- Selected excerpt:

-=-=-

May I understand what the locks do? I guess they are present to prevent from conflicting instances if you run multiple instances. And then the question, why aren’t they removed?
I intend to only run one instance with my rclone, every 12 hours for 1 machine.

Can i run --no-lock on my backup and snapshot commands as well without problems? Are there any other dangers doing this?

MichaelEischer · August 2, 2020, 3:15pm

The --no-lock option has no effect for commands that modify the repository. I’d also advise against using that flag unless there’s a good reason why it is not possible to use locks, like a readonly backend.

The lock files ensure that concurrent operations on a repository don’t interfere with each other. These serve primarily as a mean to prevent conflicts between backup runs which add data to the repository and prune/rebuild-index which remove data. Without these lock files the conflicting operations could severely damage the repository.

There are two main reasons why lock files are not removed: Either restic is terminated before it has shutdown properly or the backend temporarily failed to delete a lock file. The latter case currently triggers a bug where restic creates a new lock file every five minutes but fails to cleanup old lock files (see https://github.com/restic/restic/issues/2715). If you’re hit by that specific problem, then the backup command will print lots of complaints about failed lock file deletions.

-=-=-

- What to do:
Using the forum thread on lock files, decide whether each of these statements agrees with it. Reply yes or no to each, and quote exactly the words that settle the matter.
1. The --no-lock option changes how commands that modify the repository behave.
2. Prune/rebuild-index operations remove data.
3. The bug described makes restic create a new lock file every twelve hours.

- Dataset extract:

-=-=-

DFT results

## tetragonal Sb2CrO2Se3 [I4/mmm]
BEEF-vdW results
density of electronic states g(E) within roughly 0.2 eV on either side of the Fermi level: 0.612 states/eV per atom
spin polarisation in the vicinity of the Fermi level: 50.07 %
highest spin moment of any atom: 3.120 Bohr magnetons

## orthorhombic Cu2GeSe2Te [Imm2]
r2SCAN-L results
density of electronic states g(E) within roughly 0.2 eV on either side of the Fermi level: 0.063 states/eV per atom

## tetragonal SrScRu2Ge2 [P4mm]
DFT (PBEsol) results
density of electronic states g(E) within roughly 0.2 eV on either side of the Fermi level: 0.591 states/eV per atom
GH: 35.40 GPa
aggregate Young's modulus Y (VRH): 89.80 GPa
C11: 161.7 GPa
C12: 50.67 GPa
C13: 41.79 GPa

## rhombohedral In5N4Sb [R3m]
LAK results
density of electronic states g(E) within roughly 0.2 eV on either side of the Fermi level: 0.115 states/eV per atom

## rhombohedral Zr3C2 [R3m]
DFT (PBEsol) results
density of electronic states g(E) within roughly 0.2 eV on either side of the Fermi level: 0.543 states/eV per atom
GH: 63.47 GPa
aggregate Young's modulus Y (VRH): 166.3 GPa
C11: 334.1 GPa
C12: 90.94 GPa
C13: 63.98 GPa

## trigonal HfTiSe2Te2 [P-3m1], uniaxially strained by +1.5% along [11-20], zero transverse strain
rVV10 results
density of electronic states g(E) within roughly 0.2 eV on either side of the Fermi level: 0.523 states/eV per atom
E(ε) − E(0): 1.578 meV atom⁻¹
stress along the uniaxial loading direction (positive for tension): 1.290 GPa

## tetragonal ScTiNi4Al2 [P4/mmm]
DFT (PBEsol) results
density of electronic states g(E) within roughly 0.2 eV on either side of the Fermi level: 0.663 states/eV per atom
GH: 69.76 GPa
aggregate Young's modulus Y (VRH): 182.7 GPa
C11: 273.2 GPa
C12: 82.81 GPa
C13: 127.7 GPa

## rhombohedral ZrNb3C3 [R3m]
r2SCAN+SOC results
remark: doubtful: the average over energy may be far from the value at the Fermi level itself, and can even change the other way
density of electronic states g(E) within roughly 0.2 eV on either side of the Fermi level: 0.646 states/eV per atom

## tetragonal Ir5Ru [P4/mmm]
r2SCAN meta-GGA results
density of electronic states g(E) within roughly 0.2 eV on either side of the Fermi level: 0.899 states/eV per atom
isotropically averaged Drude plasma energy: 9.501 eV
ωp (basal plane): 9.897 eV
Drude ħω_p (c-axis component): 8.654 eV
(ρλ)_avg over directions: 4.394 10⁻¹⁶ Ω m²
ρλ figure of merit for basal-plane transport: 4.028 10⁻¹⁶ Ω m²

## orthorhombic AgCu2Pt [Ama2]
DFT-LDA results
density of electronic states g(E) within roughly 0.2 eV on either side of the Fermi level: 0.349 states/eV per atom

## cubic TiCuZnAl [F-43m], using the TiPdZnAl cell parameters
rev-vdW-DF2 results
density of electronic states g(E) within roughly 0.2 eV on either side of the Fermi level: 0.584 states/eV per atom
Fermi velocity averaged over the Fermi surface: 3.149 10⁵ m/s

## monoclinic CoNi3Ag2 [P2/m]
LDA (VWN) results
density of electronic states g(E) within roughly 0.2 eV on either side of the Fermi level: 1.278 states/eV per atom
spin polarisation in the vicinity of the Fermi level: -71.38 %
highest spin moment of any atom: 1.782 Bohr magnetons

## hexagonal Mg2CoSn [P63/mmc], uniaxial strain ∥ [11-20]: +2%
BLYP results
density of electronic states g(E) within roughly 0.2 eV on either side of the Fermi level: 0.585 states/eV per atom

## TiNbCN [P-3m1]
DFT (PBEsol) results
density of electronic states g(E) within roughly 0.2 eV on either side of the Fermi level: 0.396 states/eV per atom
GH: 172.6 GPa
aggregate Young's modulus Y (VRH): 430.8 GPa
C11: 517.8 GPa
C12: 152.4 GPa
C13: 140.6 GPa
expt.: TiNbCN (alloy, Fm-3m): Young's modulus = 460 GPa (sound velocity)

## tetragonal Rh2MnAl [P4/mmm]
v2-sregTM results
density of electronic states g(E) within roughly 0.2 eV on either side of the Fermi level: 0.505 states/eV per atom
Fermi velocity averaged over the Fermi surface: 3.078 10⁵ m/s
spin polarisation in the vicinity of the Fermi level: 56.95 %
highest spin moment of any atom: 3.500 Bohr magnetons

## Sr2CuO3 [Immm], -2% uniaxial strain along [001]
DFT (PBEsol) results
density of electronic states g(E) within roughly 0.2 eV on either side of the Fermi level: 0.111 states/eV per atom
E(ε) − E(0): 3.548 meV atom⁻¹
stress along the uniaxial loading direction (positive for tension): -4.109 GPa

## tetragonal Ca2YZn3 [P4/mmm]
DFT (PBEsol) results
density of electronic states g(E) within roughly 0.2 eV on either side of the Fermi level: 0.726 states/eV per atom
GH: 26.29 GPa
aggregate Young's modulus Y (VRH): 65.93 GPa
C11: 64.72 GPa
C12: 36.99 GPa
C13: 32.85 GPa

## TaNbCo6 [P4/mmm]
DFT-LDA results
remark: doubtful: the average over energy may be far from the value at the Fermi level itself, and can even change the other way
density of electronic states g(E) within roughly 0.2 eV on either side of the Fermi level: 0.965 states/eV per atom

## monoclinic CaZn2Ge2 [C2/m], using the SrZn2Ge2 cell parameters
r2SCAN meta-GGA results
density of electronic states g(E) within roughly 0.2 eV on either side of the Fermi level: 0.107 states/eV per atom
(ρλ)_avg over directions: 93.97 10⁻¹⁶ Ω m²

## tetragonal MgIn3 [I4/mmm], using the TiIn3 cell parameters
DFT (PBEsol) results
density of electronic states g(E) within roughly 0.2 eV on either side of the Fermi level: 0.370 states/eV per atom
Fermi velocity averaged over the Fermi surface: 13.55 10⁵ m/s

## tetragonal TiRh2Ge2 [I4/mmm], +1% (001) biaxial strain
r2SCAN+rVV10 results
density of electronic states g(E) within roughly 0.2 eV on either side of the Fermi level: 0.567 states/eV per atom

## tetragonal Hf4IrAu [P4/mmm]
r2SCAN-L results
density of electronic states g(E) within roughly 0.2 eV on either side of the Fermi level: 0.504 states/eV per atom

## orthorhombic Ge5Si2C [Cmm2], pressurized to 8 GPa
SCAN+rVV10 results
density of electronic states g(E) within roughly 0.2 eV on either side of the Fermi level: 0.045 states/eV per atom

## orthorhombic SrCuO2
optB88-vdW results
density of electronic states g(E) within roughly 0.2 eV on either side of the Fermi level: 0.178 states/eV per atom

## tetragonal Y3Ru2In [P4/mmm], (110) in-plane biaxial strain of +2%, no out-of-plane cell relaxation
r2SCAN meta-GGA results
density of electronic states g(E) within roughly 0.2 eV on either side of the Fermi level: 0.519 states/eV per atom
E(ε) − E(0): 9.989 meV atom⁻¹
average in-plane stress (tensile positive): 3.459 GPa

## cubic ScAgCuIn [F-43m], -2% (001) biaxial strain
r2SCAN meta-GGA results
density of electronic states g(E) within roughly 0.2 eV on either side of the Fermi level: 0.357 states/eV per atom
Fermi velocity averaged over the Fermi surface: 6.165 10⁵ m/s
E(ε) − E(0): 3.625 meV atom⁻¹
average in-plane stress (tensile positive): -1.413 GPa

## L12 Ni3Fe [Pm-3m], +2.4% biaxial strain in the (001) plane
DFT-LDA results
density of electronic states g(E) within roughly 0.2 eV on either side of the Fermi level: 0.775 states/eV per atom
Fermi velocity averaged over the Fermi surface: 2.830 10⁵ m/s
spin polarisation in the vicinity of the Fermi level: -59.28 %
highest spin moment of any atom: 2.815 Bohr magnetons
E(ε) − E(0): 10.63 meV atom⁻¹
average in-plane stress (tensile positive): 5.896 GPa
expt.: unstrained Fe0.25Ni0.75 (Pm-3m): ordered moment = 3.1 μB (single crystal, for Fe, 300 K, atomically ordered, neutron scattering)

## BaSr [P63/mmc]
MS-B86bl results
density of electronic states g(E) within roughly 0.2 eV on either side of the Fermi level: 1.425 states/eV per atom

## orthorhombic Sr2AgGa3 [Pmm2]
optB88-vdW results
remark: doubtful: it relaxed to a cell whose proportions differ from the given one's by over 8%
density of electronic states g(E) within roughly 0.2 eV on either side of the Fermi level: 0.572 states/eV per atom

## YNb2Ni2 [I4/mmm]
DFT (PBEsol) results
density of electronic states g(E) within roughly 0.2 eV on either side of the Fermi level: 1.407 states/eV per atom

## tetragonal Ge2W [I4/mmm]
rev-vdW-DF2 results
density of electronic states g(E) within roughly 0.2 eV on either side of the Fermi level: 0.318 states/eV per atom
Fermi velocity averaged over the Fermi surface: 4.643 10⁵ m/s

## Ba2Mg3In [R-3m]
r2SCAN meta-GGA results
density of electronic states g(E) within roughly 0.2 eV on either side of the Fermi level: 0.806 states/eV per atom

-=-=-

- Answer area:
1. No: "The --no-lock option has no effect for commands that modify the repository."
2. Yes: "prune/rebuild-index which remove data"
3. No: "restic creates a new lock file every five minutes"